So far, the doctors have conducted an ECG, echo cardiogram, endoscopy, blood urea, ultrasound, BTCT and other pathological tests on the IAS officer after she was admitted on November 1. There was no explanation, however, as to how she became unconscious or when she vomited after receiving the pinpricks. There is no such mechanism by which someone could attack with a poison-tipped needle, pointed out a senior police officer.

In her statement to the police, Purwar has said she felt an excruciating pain in her waist as if something had pricked her.

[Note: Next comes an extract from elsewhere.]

| Al2CS | I-42d | HSE06 | - | lattice thermal conductivity along a at 300 K by the Boltzmann equation in HSE06 60.30 W/(m K); lattice thermal conductivity along b at 300 K by the Boltzmann equation in HSE06 60.30 W/(m K); lattice thermal conductivity along c at 300 K by the Boltzmann equation in HSE06 67.26 W/(m K); free path beyond which half of the heat is carried at 300 K by the Boltzmann equation in HSE06 125.9 nm; mean lattice thermal conductivity with one isotope of each element at 300 K by the Boltzmann equation in HSE06 63.70 W/(m K); share of the heat-carrying phonons' scattering that is by four-phonon collisions at 300 K by the Boltzmann equation in HSE06 5.2 % | - |
| SrI4 | P-1 | HSE06 | - | lattice thermal conductivity along a at 300 K by the Boltzmann equation in HSE06 0.39 W/(m K); lattice thermal conductivity along b at 300 K by the Boltzmann equation in HSE06 0.30 W/(m K); lattice thermal conductivity along c at 300 K by the Boltzmann equation in HSE06 0.25 W/(m K); free path beyond which half of the heat is carried at 300 K by the Boltzmann equation in HSE06 7.6 nm; mean lattice thermal conductivity with one isotope of each element at 300 K by the Boltzmann equation in HSE06 0.33 W/(m K); share of the heat-carrying phonons' scattering that is by four-phonon collisions at 300 K by the Boltzmann equation in HSE06 16.8 % | - |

Adding to the mystery are reports that her mobile number was hacked to send messages to senior officers such as Chatra superintendent of police Akhilesh Jha.

Chatra deputy superintendent Rajeev Ranjan has lodged an FIR stating that the SP and several senior IAS officers in Ranchi had received a message on Wednesday purportedly from the DC’s mobile that Maoist rebels had “killed” Jha along with 25 security personnel in an “ambush”. But when they rang back, Purwar said she was not aware of having sent any such message.

Ranjan claimed he too had received a call from the Chatra DC’s number in which she had summoned him to her office. However, when the DSP reached her office, she denied having called him.

Government officers argued that if the fake SMSs were part of a psychological war launched by the Maoists, such messages would have been sent when the DC was holding a janata durbar or conducting some programmes in a remote village. The Maoists could have done it with an aim of trapping the police in a landmine blast, a senior security officer said.

Experts said GPRS-enabled mobile phones could be hacked with the help of easily available software on the Internet. Hackers can clone the SIM card and shift charges of his calls and messages on the other number.

Vineet Kumar, a member of the national anti-hacking group, said one could even use somebody else’s mobile number to make a crank call as well sending the SMSs, using the VOIP (Voice over Internel Protocol) software. This software, which comes free up to $5, works in Ranchi as well.

He said the systems of most telecom companies were vulnerable to hacking.

BSNL general manager (mobile) Navendra Nath said the BSNL system was as vulnerable as the others, because the equipment source is the same for all.